Sometimes I wonder if she can feel me missing her. I was hoping I’d run into her again someday so I can give her the candies. One day, while jogging around the lake, I saw her. She and her mother rode right past me on a bicycle. We were going in opposite directions. I stopped and watched what-could-have-been race past me. Caution: too much running can lead to standing still. Sliding doors always lead to wondering: what if?
In August 2015 I wrote a tear-jerker love letter to Nae Nae. I sent it to Wilhelm Cortez for publication in The Good Men Project. “I lost a daughter”, I told him. “Here’s an article about my broken heart”. Wilhelm happens to be one of those editors who always gets the sap out of the tree. He suggested the story was really about the consequence men experience when they fail to make a commitment. When a man fails to make a commitment to a woman with children, he fails the world. The hidden rot rises to the surface, no matter how much candy you’re saving up. From the “me, myself & I” angle, it’s a broken heart. From the “you” angle, it’s a broken promise. Broken promises create broken children. “Write about that”, Wilhelm said.
I wasn’t ready for that, so I buried my grief in a folder labeled “Missed Opportunities”. It’s a big folder.
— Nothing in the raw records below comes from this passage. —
Ba 4.977 9.264 9.429
O 3.843 11.552 9.52
Ba -3.581 11.691 9.712
O 5.533 5.298 9.848
O -2.594 8.726 9.901
O 1.826 7.733 10.033
O 6.322 0.292 10.186
O -0.914 3.452 10.187
Ba -2.109 5.735 10.208
Si 4.772 0.186 10.336
Si 10.085 2.317 10.275
O 7.269 7.195 10.388
O 4.222 1.776 10.839
O 2.514 5.298 10.832
Si 8.16 8.534 10.758
O 7.144 9.777 10.837
O 10.659 0.77 10.897
O 8.744 2.672 11.056
Si 1.636 6.625 11.182
O -1.188 11.633 11.194
Ba -0.347 9.165 11.361
Ba 3.077 3.737 15.724
O 1.798 7.137 15.685
Ba 9.549 0.517 16.107
O 6.048 9.585 16.072
O 7.685 4.133 16.338
Ba 6.673 6.441 16.355
Si 4.547 9.462 16.459
O 2.37 0.854 16.615
Si 6.617 2.942 16.643
O -1.649 9.011 16.555
O 3.593 10.649 16.708
Si 0.85 1.452 16.76
O 4.114 7.955 16.794
O -1.552 6.288 17.034
O 7.34 1.621 17.242
O 0.78 3.013 17.162
O 5.232 3.349 17.37
Ba -4.109 10.771 17.438
O -0.195 0.489 17.539
Ba 10.411 3.927 17.63
Si -2.156 7.646 17.582
O 8.358 7.83 17.741
Ba 4.773 0.581 17.894
O 0.504 10.328 17.933
Si -0.938 9.811 18.244
O -1.937 10.963 18.647
O -1.263 8.321 18.821

A (210) slab (20 Ba, 60 O and 20 Si atoms), relaxed in r2SCAN+rVV10 with the first 40 atoms held:
100
Lattice="12.0817 0 0 0 12.3504 0 0 0 26.7831" pbc="T T F"
O 8.666 1.205 11.389
O 2.486 4.11 11.549
O 1.779 6.727 11.459
O 7.501 5.624 11.589
Ba 8.057 10.587 11.578
Ba 1.375 1.763 11.841
Si 8.162 7.088 12.034
O 7.06 8.241 12.148
O 0.808 11.145 12.132
Si 1.619 5.263 12.239
Si 11.343 11.438 12.428
O 5.903 2.066 12.519
O 0.073 4.97 12.535
Si 4.801 0.912 12.633
Ba 11.588 7.938 12.826
Ba 4.905 4.412 13.089
O 10.477 10.285 13.118
O 5.461 11.799 13.078
O 11.183 0.551 13.208
O 4.296 7.38 13.278
O 3.491 1.205 13.505
O 8.685 6.727 13.575
O 9.392 4.11 13.665
O 2.325 5.624 13.705
Ba 2.882 10.587 13.694
Ba 8.281 1.763 13.957
Si 2.986 7.088 14.15
O 7.714 11.145 14.248
O 1.884 8.241 14.264
Si 8.525 5.263 14.355
Si 6.168 11.438 14.544
O 0.727 2.066 14.635
Si 11.707 0.912 14.749
O 6.979 4.97 14.651
Ba 6.412 7.938 14.942
Ba 11.811 4.412 15.205
O 5.301 10.285 15.234
O 0.286 11.799 15.194
O 6.008 0.551 15.324
O 11.202 7.38 15.394
O 11.549 11.004 8.281
O 4.289 2.212 8.79
Ba 9.715 7.823 8.803
O 3.928 11.819 8.873
O 9.632 0.526 9.01
Ba 3.03 4.553 9.028
O 2.539 7.409 9.113
Si 10.248 11.34 9.06
O 9.167 10.202 9.247
Si 3.447 0.987 9.289
O 7.183 6.841 9.292
O 0.491 5.613 9.421
O 1.905 1.059 9.497
O 7.891 4.186 9.458
Ba 1.521 10.336 9.501
Ba 6.766 1.948 9.743
Si 1.164 7.007 9.878
Si 6.961 5.399 9.978
O 0.095 8.219 10.041
O 6.267 11.446 10.08
O 5.373 5.022 10.199
Si 4.72 11.368 10.28
Si 10.01 1.059 10.548
Ba 4.816 7.743 10.638
O 11.104 2.179 10.654
Ba 10.241 4.532 10.899
O 10.662 11.828 10.888
O 4.234 0.542 11.021
O 3.924 10.193 10.992
O 9.516 7.393 11.231
O 10.353 1.218 15.552
O 3.863 4.018 15.791
O 3.553 6.718 15.762
O 9.207 5.652 15.896
Ba 9.628 10.708 15.885
Ba 2.971 1.568 16.145
O 8.765 8.355 16.129
Si 9.859 7.234 16.235
Si 3.067 5.193 16.503
O 2.414 11.198 16.584
O 7.692 2.044 16.742
O 1.519 5.27 16.703
Si 0.826 11.574 16.805
Si 6.623 0.832 16.905
Ba 1.021 8.123 17.04
Ba 6.266 4.161 17.282
O 5.882 7.235 17.286
O 11.977 10.361 17.325
O 7.296 11.788 17.363
O 0.604 0.666 17.491
O 10.702 4.027 17.537
Si 4.34 7.162 17.494
O 5.248 1.234 17.67
Si 9.621 5.164 17.723
O 10.237 6.701 17.773
Ba 4.757 10.728 17.755
O 3.859 5.643 17.91
Ba 10.154 1.648 17.98
O 3.497 8.387 17.993
O 8.319 4.829 18.502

Sometimes you have to lose something to realize what precious really is. When a child is in the picture, there is an unparalleled treasure in that rainbow, but the stakes are exponentially greater. If you can’t go the distance, its better you don’t start. The wake of that loss is called a tsunami. Losing a woman in that situation is the least of what a man loses. When I walked out, I drowned in my own naivete, clinging to unrequited hope. Instead of being present for a child, I kept that candy sitting there, waiting. Denial doesn’t see the rotting. This loss opened my eyes to the seriousness of dating a woman with small children. Every step of that courtship is a walking meditation. A man has to be mindful, to step slowly with purpose and deliberation. He has to watch carefully where each step lands. He has to be purposeful about where he intends to go, and if he’s not sure, to wait until he’s clear.
In the meantime, whenever I look at that candy, I see a reminder of the sweetest thing I’ve ever known: “Watch me whip, watch me Nea Nea. Watch me, watch me!” I wish I were still watching you.